Required work:
Only those lines running from the start of the listing below through the line that holds "Task: estimate the PBE+D3(BJ)" are to be written out, exactly and in full.

Provided entries:

{"compound": "ordered NbAs₀.₁₂₅P₀.₈₇₅", "space_group": "Cmm2, orthorhombic", "method": "MS0", "volume [Å³ per atom]": 16.0}
{"compound": "Nb₄AlSiN₂", "space_group": "P6̄m2, hexagonal", "method": "GGA-PBEsol", "formation energy [eV per atom]": -0.82}
{"compound": "ScGaAl2N4", "space_group": "R3m", "system": "+1.5% biaxial strain in the (0001) plane", "method": "GGA-PBEsol", "energy relative to the unstrained cell [meV/atom]": 5.900, "mean in-plane stress, positive in tension [GPa]": 5.561}
{"compound": "IrRu", "space_group": "C2/m, monoclinic", "method": "TM", "density of states within about 0.4 eV of the Fermi level [states/eV per atom]": 0.961, "energy of mixing from Ru and Ir in the P63/mmc structure [meV/atom]": -78.31}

At the DFT-PBE level, a (001)-oriented surface of Fe2GeSi (space group P21, no. 4) (4.6 Å thick layer) shows an average DOS within approximately ±0.2 eV of the Fermi level of 0.669 states/eV per atom, a degree of spin polarisation around EF of -28.71 % and a maximum site-projected spin moment of 2.046 μB.

At the DFT-PBE level, a (10-10)-oriented surface of CuAuSb2 (space group P-3m1, no. 164) (11.1 Å thick layer) shows an average DOS within approximately ±0.2 eV of the Fermi level of 0.312 states/eV per atom.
Computed values

Task: estimate the PBE+D3(BJ) result for 2H-tungsten diselenide (under biaxial strain of +0.5% in the (0001) plane).
Answer: a-axis lattice constant 3.297 Å, lattice parameter c 12.77 Å, crystal density 9.445 g/cm3, avg. NN distance rNN 2.539 Å, shortest Se–neighbor distance in the first coordination shell 2.539 Å and distance from selenium to the furthest atom in its first coordination sphere 2.539 Å
Experimentally, unstrained WSe2 (P63/mmc) has a = 3.286 Å (synchrotron powder XRD). Experimentally, unstrained WSe2 (hexagonal, P63/mmc) has a density of 9.2 g/cm³ (298 K).

Q: What does EAM (force field) give for Pt3Pd2Ni2 in R3m?
A: The arithmetic mean of the Voigt and Reuss shear moduli is 58.89 GPa, the Hill-averaged Young's modulus is 161.7 GPa, the elastic tensor component C11 is 307.0 GPa, the elastic tensor component C12 is 174.3 GPa, the elastic tensor component C13 is 159.5 GPa and the elastic tensor component C33 is 303.4 GPa.

Task: estimate the DFT (LDA) result for gold (Au) in Im-3m.
Answer: a-axis lattice constant 3.234 Å

Q: What does DFT-PBE give for fluorite-type CoSi2 in Fm-3m (+3% shear strain between [001] and [110])?
A: The avg. NN distance rNN is 2.307 Å, the shortest Co–neighbor distance in the first coordination shell is 2.307 Å and the distance from cobalt to the furthest atom in its first coordination sphere is 2.333 Å.

Q: What does DFT-r2SCAN give for Cd5ZnS6 in Cm?
A: The average nearest-neighbor distance at the 4-coordinate Zn site is 2.357 Å.

Q: What does HSE06@PBE give for SnGeO2 in Cmc21 (external pressure of 1.5 GPa)?
A: The computed smallest valence-to-conduction band gap at the same k-point is 2.813 eV.

Q: What does PBE0@PBE give for HfSn2GeO8 in Pmmm (+1.6% biaxial strain parallel to (100), zero out-of-plane strain)?
A: The computed VBM–CBM gap is 3.5 eV.

Task: estimate the DFT-PBE result for Sc3Ni13B2 in P6/mmm.
Answer: a-axis lattice constant 4.808 Å and lattice parameter c 10.85 Å

Task: estimate the DFT (LDA) result for GeSi2N4 in Pm ([010] axis strained uniaxially by +1%).
Answer: a-axis lattice constant 7.714 Å, unit cell dimension b 2.986 Å, lattice parameter c 7.724 Å, crystal density 3.973 g/cm3, avg. NN distance rNN 1.750 Å and shortest Si–neighbor distance in the first coordination shell 1.716 Å

Task: estimate the DFT-r2SCAN result for InAl3N4 in Cm ([010] axis strained uniaxially by +3%).
Answer: computed VBM–CBM gap 2.8 eV

Q: What does DFT (LDA) give for B1 hafnium nitride?
A: The DOS near EF (about ±0.2 eV) is 0.286 states/eV per atom, the Fermi velocity averaged over the Fermi surface is 11.52 10⁵ m/s, the arithmetic mean of the Voigt and Reuss shear moduli is 179.6 GPa, the Hill-averaged Young's modulus is 450.8 GPa, the elastic tensor component C11 is 687.7 GPa and the elastic tensor component C12 is 116.3 GPa.
In the lab, it shows a shear modulus of 174 GPa (rock salt), a Young's modulus of 411 GPa (rock salt), a C11 of 679 GPa (295 K, neutron scattering) and a C12 of 119 GPa (rock salt).

Task: estimate the HSEsol result for Sc2In2AlN5 in Cm.
Answer: computed VBM–CBM gap 3.0 eV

Calculated properties

At the RPBE level, a single copper adatom on Ta(110) whose surface layer is a quarter Sn (remark: not checked against measurements; the added element's arrangement is assumed) shows an E<sub>a</sub> for hopping along the fast-diffusion direction of 0.704 eV and an exchange diffusion barrier with a surface atom of 1.031 eV.
According to PBEsol, a single Rh adatom on a pseudomorphic Co overlayer two atomic layers thick on Rh(111) (remark: not checked against measurements; it's partly embedded in the top layer; the added element's arrangement is assumed) has an E<sub>a</sub> for hopping along the fast-diffusion direction of 0.449 eV and an exchange diffusion barrier with a surface atom of 0.508 eV.
At the PBEsol level, a single Mo adatom on a pseudomorphic Mo bilayer on the W(110) surface (remark: not checked against measurements; the added element's arrangement is assumed) shows an E<sub>a</sub> for hopping along the fast-diffusion direction of 0.632 eV.
At the r2SCAN+rVV10 level, a single W adatom on Cu(111) under 1.5% of biaxial compression (remark: not checked against measurements) shows an E<sub>a</sub> for hopping along the fast-diffusion direction of 0.018 eV.
According to PBEsol, a single Rh atom on pristine α-Al<sub>2</sub>O<sub>3</sub>(0001) (remark: the same calculation in r2SCAN+rVV10 missed its lab check on barriers) has an E<sub>a</sub> for hopping along the fast-diffusion direction of 0.449 eV.
According to r2SCAN+rVV10, an isolated Mo atom adsorbed on Ru(0001) covered by two pseudomorphic Ag overlayers (remark: not checked against measurements; a lower site may have been missed; the adatom is metastable, as it's lower once it enters or rearranges the surface; the added element's arrangement is assumed) has an E<sub>a</sub> for hopping along the fast-diffusion direction of 0.015 eV.
At the PBEsol level, a single Ru adatom on Ti(0001) under 3% of biaxial tension (remark: not checked against measurements) shows an E<sub>a</sub> for hopping along the fast-diffusion direction of 0.338 eV and an exchange diffusion barrier with a surface atom of 0.789 eV.
According to PBEsol, a single B adatom on the Mo(110) surface (remark: the same calculation in r2SCAN+rVV10 missed its lab check on barriers) has an E<sub>a</sub> for hopping along the fast-diffusion direction of 1.020 eV.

DFT results

When SrCaFeO3Cl [P4/nmm] is calculated with r²SCAN, the volume is 15 A^3/atom.
We ran HSE06 on BaCa2(AsO4)2 [R-3] and found that its volume is 14 A^3/atom.
We ran r²SCAN on Y3IrAl3Ge2 [P-62m] and found that its volume is 20 A^3/atom.
When Ru2W [Cmcm] is calculated with r²SCAN+rVV10, the volume is 14 A^3/atom.
When Bi10Te3 [R-3m] is calculated with r²SCAN, the volume is 36 A^3/atom.
We ran HSE06+D3 on AlSe [R3m] and found that its volume is 24 A^3/atom.
We ran r²SCAN+rVV10 on HfMgLi2S4 [I-4m2] and found that its volume is 17 A^3/atom.
When La5Si3O13 [P63/m] is calculated with r²SCAN, the volume is 14 A^3/atom.
When Ca3In2Ge3O12 [Ia-3d] is calculated with r²SCANh, the volume is 12 A^3/atom.
We ran r²SCAN on FeNi2SbO6 [R3] and found that its volume is 10 A^3/atom.
When Ga2FeHf6 [P-62m] is calculated with r²SCAN, the volume is 19 A^3/atom.
We ran r²SCAN on Ca2P2Se6 [P21/c] and found that its volume is 25 A^3/atom. Measurements on it find a volume of 24.90 Å³/atom (diffraction).
When GaIr2NaAs [P4/nmm] is calculated with r²SCAN, the volume is 17 A^3/atom.
When gamma-MoCuO4 [P-1] is calculated with r²SCAN+U, the volume is 13 A^3/atom. In experiments on it, the volume is 12.68 Å³/atom (diffraction).
When Ni2HfCa [Fm-3m] is calculated with r²SCAN, the volume is 17 A^3/atom.
When Ca2AsTe [C2/m] is calculated with r²SCAN, the volume is 30 A^3/atom.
RuSn2 (space group Fm-3m)
functional: hybrid DFT (HSE06)
enthalpy of formation: -0.10 eV atom⁻¹

TaW$_5$Nb (space group No. 42)
functional: GAM
enthalpy of formation: -0.04 eV atom⁻¹

In2AlAsSb2 (space group F222)
functional: DFT (r2SCAN)
remark: doubtful: it includes the strain energy of another functional's geometry
enthalpy of formation: 0.01 eV atom⁻¹

NaPdTl$_2$F$_6$ (space group No. 139)
functional: DFT (r2SCAN)
enthalpy of formation: -2.01 eV atom⁻¹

Simulation summary

We ran PBEsol at r2SCAN's lattice on a B–Ga defect pair ($\mathrm{B_{Si}}$–$\mathrm{Ga_{Si}}$) in alpha-quartz silica (P3$_{2}$21) (C1 geometry, q = -1) and found that its mean separation of the defect's boron atom from 3 neighbouring oxygen atoms is 1.459 angstrom.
We ran PBEsol on neutral Ti on the W site in Ti2W [I4/mmm] (27-atom supercell, Ti-rich conditions) and found that its formation energy is 0.01 eV.

We ran r2SCAN on a neutral As-on-Au antisite in AuSnAs [P1] (36-atom cell, from the pure elements) and found that its formation energy is 1.19 eV.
Calculated properties

Within r2SCAN+rVV10, LiCrP2S6 [C2/c] is found to have an EFG tensor eigenvalue V$_{zz}$ for Li of -0.027 ×10²¹ V/m², an asymmetry parameter of the electric field gradient at Li of 0.20, an absolute value of the nuclear quadrupole coupling constant of lithium of 0.026 MHz, a highest NQR transition frequency for Li of 0.013 MHz, an EFG tensor eigenvalue V$_{zz}$ for Cr of 0.24 ×10²¹ V/m² and an asymmetry parameter of the electric field gradient at Cr of 0.65.

NaV(SO4)2 [R-3] was studied in r2SCAN+U shifted to the HSE06 gap, where its E$_{onset}$ (direct absorption, α = 1/μm) equals 3.55 eV, its computed excess of the optical onset over the energy gap equals 0.14 eV, its E$_{onset}$ (direct absorption, α = 10/μm) equals 5.00 eV, its direct contribution to the absorption coefficient at 589 nm equals 0.00 per μm and its theoretical maximum power conversion efficiency of a 0.5 μm thick solar cell from direct absorption equals 0.7 %.

C$_{19}$H$_{14}$IN [P$\bar{1}$, no. 2] was studied in r2SCAN+rVV10, where its electron effective mass equals 10.00 m_e.

Within DFT (r2SCAN), Li2Nb2OsIrGa2 [P-4m2] is found to have a computed band gap in the presence of spin-orbit coupling of 0.00 eV.

TaTe$_{5}$ [Cmcm, no. 63] was studied in r2SCAN+rVV10, where its average interband contribution to Im(ε) in the 800–2500 nm range equals 24.

LaAu$_{2}$Ge [P6$_{3}$/mmc, no. 194] was studied in DFT (r2SCAN), where its reflectivity at 450 nm equals 47 %, its reflectivity at 550 nm equals 47 %, its reflectivity at 633 nm equals 49 % and its reflectivity at 650 nm equals 50 %.

Within r2SCAN+rVV10, FrTiPo2 [C2/c] is found to have a net spin moment of 0.0 μB/atom.

Within DFT (r2SCAN), Ca$_{2}$Ni$_{3}$Cu [R$\bar{3}$m, no. 166] is found to have a worst-axis ρ$_{0λ}$ of 13.8 ×10⁻¹⁶ Ω m².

With HSE06@PBE, we obtain for the chalcopyrite silver indium ditelluride (110) surface (d_slab = 9.3 Å) a calculated smallest direct gap of 1.645 eV. As measured, bulk AgInTe2 (I-42d) has a smallest direct gap of 1.12 eV (300 K, absorption).
With PBEsol, we obtain for the trigonal In2GaPAs2 (11-20) surface (P3m1, no. 156) (d_slab = 6.2 Å) an electron affinity of 4.68 eV.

Calculated properties

| Formula | Symmetry | Case | Functional | Shortest distance between silicon and a neighbouring atom [angstrom] |
|---|---|---|---|---|
| GeSi7 | Cm | started as Cm | GGA-PBEsol | 2.346 |
| moganite (SiO2) | C2/c | - | GGA-PBEsol | 1.629 |
| Ge$_{2}$Si | No. 6 | - | r2SCAN meta-GGA | 2.354 |
| CSi | No. 8 | - | GGA-PBE | 1.858 |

Calculated properties

At the r²SCAN level, Sc5AuAg4 (P4/mmm) shows a formation energy of -0.40 eV per atom.
According to HSE06, LaSbS (P4/nmm) (remark: doubtful: it includes the strain energy of another functional's geometry) has a formation energy of -1.78 eV per atom.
Ti5Hg2C3 [R-3m], (01-12)-oriented surface
functional: r²SCAN
electron work function: 4.02 eV

LaNi [Cmcm], (010)-oriented surface, without spin polarization
functional: r²SCAN
electron work function: 2.32 eV

Dy4Se3 [R-3m], (01-15)-oriented surface
functional: r2SCAN+rVV10
electron work function: 2.96 eV

TiIrGe [Ima2], (110) surface
functional: r²SCAN
electron work function: 4.33 eV

Zr2SiAsTe2 [P-4m2], (001)-oriented surface
functional: r2SCAN+rVV10
electron work function: 4.63 eV

LiPd7 [Fm-3m], (110)-oriented surface
functional: r²SCAN
electron work function: 4.64 eV

TaPd6Zn [P4/mmm], (112)-oriented surface
functional: r²SCAN
electron work function: 4.86 eV

MgPtIn [F-43m], (110)-oriented surface
functional: r2SCAN+rVV10
electron work function: 4.11 eV

Pt15AlSn4 [P4/mmm], (113)-oriented surface
functional: r²SCAN
electron work function: 4.94 eV

Mn2Pd3 [Cmmm], (010)-oriented surface
functional: r²SCAN
electron work function: 4.43 eV

Y2AuS [Cmcm], (010)-oriented surface
functional: r²SCAN
electron work function: 2.43 eV

Zr5BSb3 [P63/mcm], (0001)-oriented surface
functional: r²SCAN
electron work function: 3.25 eV

YZrPd6 [P4/mmm], (112)-oriented surface
functional: r²SCAN
electron work function: 4.35 eV

CeRu2CP [Cmcm], (112)-oriented surface
functional: r²SCAN
electron work function: 3.68 eV

ScReAl [Cmcm], (011)-oriented surface
functional: r²SCAN
electron work function: 3.82 eV

ScPd2In4 [P4/mmm], (112)-oriented surface
functional: r²SCAN
electron work function: 4.18 eV

Ba2W2N5 [P21/c], (100)-oriented surface
functional: r²SCAN
electron work function: 1.49 eV

HfZrO [P21/c], (102)-oriented surface
functional: r²SCAN
electron work function: 3.80 eV

Mg2IrSi [P63/mmc], (0001)-oriented surface
functional: r²SCAN
electron work function: 2.60 eV

La2Pd4Al3 [Cmce], (131)-oriented surface
functional: r²SCAN
electron work function: 3.72 eV

ZrCoP [Pnma], (013) surface, no spin
functional: PBEsol
electron work function: 3.87 eV

Co2Ga3 [P-3m1], (10-10)-oriented surface
functional: r²SCAN
electron work function: 4.35 eV

Zr3AsTe3 [P63/m], (10-10)-oriented surface
functional: PBEsol
electron work function: 4.85 eV

Sc2Zr3N4 [C2/m], (103)-oriented surface
functional: r²SCAN
electron work function: 2.68 eV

Crystal	Symmetry	System	Theory	Remark	Formation enthalpy [eV]
2H-chromium diselenide	-	neutral vacant chromium site (Va(Cr)), +1% biaxial (0001) strain, 24-atom supercell, Se-rich conditions	DFT (LDA)	doubtful: it includes the strain energy of another functional's geometry	2.30
Hg8S3Se3Te2	P3m1	neutral selenium on the sulfur site (Se(S)) (site 1 of 3), 48-atom host supercell, chemical potentials taken from the elemental phases	PET-MAD-S 1.6 (machine-learned potential)	-	-0.14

[DFT (PBEsol)] tetragonal SiS2 [I-42d]: lowest photon energy hν with α ≥ 10 μm⁻¹ = 3.760 eV, R at 589 nm = 20.95 %, real part of the complex refractive index at 589 nm = 2.688, Im(ñ) at 589 nm = 0.000, real part of the complex refractive index at 193 nm = 2.347, Im(ñ) at 193 nm = 2.096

The completed task:
{"compound": "ordered NbAs₀.₁₂₅P₀.₈₇₅", "space_group": "Cmm2, orthorhombic", "method": "MS0", "volume [Å³ per atom]": 16.0}
{"compound": "Nb₄AlSiN₂", "space_group": "P6̄m2, hexagonal", "method": "GGA-PBEsol", "formation energy [eV per atom]": -0.82}
{"compound": "ScGaAl2N4", "space_group": "R3m", "system": "+1.5% biaxial strain in the (0001) plane", "method": "GGA-PBEsol", "energy relative to the unstrained cell [meV/atom]": 5.900, "mean in-plane stress, positive in tension [GPa]": 5.561}
{"compound": "IrRu", "space_group": "C2/m, monoclinic", "method": "TM", "density of states within about 0.4 eV of the Fermi level [states/eV per atom]": 0.961, "energy of mixing from Ru and Ir in the P63/mmc structure [meV/atom]": -78.31}

At the DFT-PBE level, a (001)-oriented surface of Fe2GeSi (space group P21, no. 4) (4.6 Å thick layer) shows an average DOS within approximately ±0.2 eV of the Fermi level of 0.669 states/eV per atom, a degree of spin polarisation around EF of -28.71 % and a maximum site-projected spin moment of 2.046 μB.

At the DFT-PBE level, a (10-10)-oriented surface of CuAuSb2 (space group P-3m1, no. 164) (11.1 Å thick layer) shows an average DOS within approximately ±0.2 eV of the Fermi level of 0.312 states/eV per atom.
Computed values

Task: estimate the PBE+D3(BJ) result for 2H-tungsten diselenide (under biaxial strain of +0.5% in the (0001) plane).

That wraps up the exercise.